A defiant Andhra Pradesh government on Monday knocked the doors of the Supreme Court challenging the Andhra Pradesh High Court’s ‘gag order’ in connection with an FIR registered in the Amaravati land scam case.
Challenging the Andhra Pradesh High Court gag order issued on September 15 barring the media from reporting on a case pertaining to an FIR lodged by ACB against some high profile personalities, the Jagan government in its petition argued that while only one petitioner had moved the HC seeking relief in terms of protection from coercive action and bar of media reportage, the High Court had passed the order and extended the relief to all the other accused persons.
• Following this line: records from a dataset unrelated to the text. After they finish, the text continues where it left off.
| crystal | symmetry | method | result |
|---|---|---|---|
| cesium rubidium cadmium chloride (CsRb<sub>2</sub>Cd<sub>2</sub>Cl<sub>7</sub>) | I4/mmm | r2SCAN+rVV10 | Rb NQCC (absolute value) 5.74 MHz; maximum rubidium nuclear quadrupole resonance (NQR) frequency 2.87 MHz; electric field gradient V<sub>zz</sub> at Cd -2.29 ×10²¹ V/m²; Cd quadrupolar asymmetry parameter η<sub>Q</sub> 0.00 |
| Cs2InTiCl6 | Immm | r2SCAN+U+rVV10 | mean Bader charge on cesium atoms 0.89 e; mean Bader charge on indium atoms 0.85 e; mean Bader charge on titanium atoms 1.90 e; mean Bader charge on chlorine atoms -0.76 e |
| intermetallic Y<sub>3</sub>Ni<sub>3</sub>Ga | Cmcm | r2SCAN meta-GGA | per-atom electron population of the occupied Y(4d) states 2.1; occupied Y 4d band center relative to the Fermi level -2.07 eV; per-atom electron population of the occupied Ni(3d) states 8.9; occupied Ni 3d band center relative to the Fermi level -1.96 eV; per-atom electron population of the occupied Ga(4s) states 1.2; occupied Ga 4s band center relative to the Fermi level -6.96 eV |
| iron rhodium germanide (Fe<sub>3</sub>Rh<sub>4</sub>Ge) | P4/mmm | r2SCAN meta-GGA | per-atom electron population of the occupied Fe(3d) states 6.4; occupied Fe 3d band center relative to the Fermi level -3.98 eV; per-atom electron population of the occupied Rh(4d) states 8.4; occupied Rh 4d band center relative to the Fermi level -3.16 eV; per-atom electron population of the occupied Ge(4s) states 1.4; occupied Ge 4s band center relative to the Fermi level -10.17 eV |
| Ag3NpI8 | R-3m | r2SCAN+rVV10 | occupied I 5p band center relative to the Fermi level -2.15 eV |
| neptunium americium oxide (Np<sub>2</sub>AmO<sub>6</sub>) | P-3m1 | HSE06 hybrid DFT | theoretical band gap E<sub>g</sub> 0.00 eV |
| CsHgAsO<sub>4</sub> | P2<sub>1</sub>/m | r2SCAN meta-GGA | hole effective mass along b 2.0 m_e; effective hole mass along a direction 5° from the a axis 31 m_e |
| potassium bismuth chromium selenide (K<sub>3</sub>Bi<sub>2</sub>CrSe<sub>6</sub>) | C2/m | r2SCAN+rVV10 | effective mass m<sub>n</sub>* for electrons 2° away from the a axis 1.7 m_e; effective electron mass in the b direction 2.2 m_e; electron effective mass in a direction tilted 2 degrees from the perpendicular to the ab plane 19 m_e |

“It is most respectfully submitted that the impugned order has been passed by the Hon’ble High Court in a Petition where the FIR was not even questioned. Besides, the orders have been passed not only in respect of the Respondent who had filed the writ petition but also in respect of all other accused persons,” the Andhra Pradesh government argued in its petition.
Besides, the orders have been passed not only in respect of the Respondent who had filed the writ petition but also in respect of all other accused persons, the state government said in its plea. “What is more shocking is that the writ petition was filed in anticipation of the FIR. Such a petition was completely unprecedented and not maintainable and ought to have been dismissed… A writ petition seeking to pre-empt investigation even before an FIR is registered cannot be entertained,” the Jagan government stated in its petition.
Last week, YSRCP Lok Sabha floor leader Mithun Reddy had raised this issue in the Parliament expressing his dissent over stifling the media by the High Court. He said that “the enforcement of law should be the same for the Prime Minister and a common man”.
AP government advisor Sjjala Ramakrishna Reddy had questioned the timing and haste in issuing the gag order and questioned if there was any objectivity in the court’s order. He had pointed out that the FIR was filed by an agency and did not contain anything that violated the privacy of the people named in it.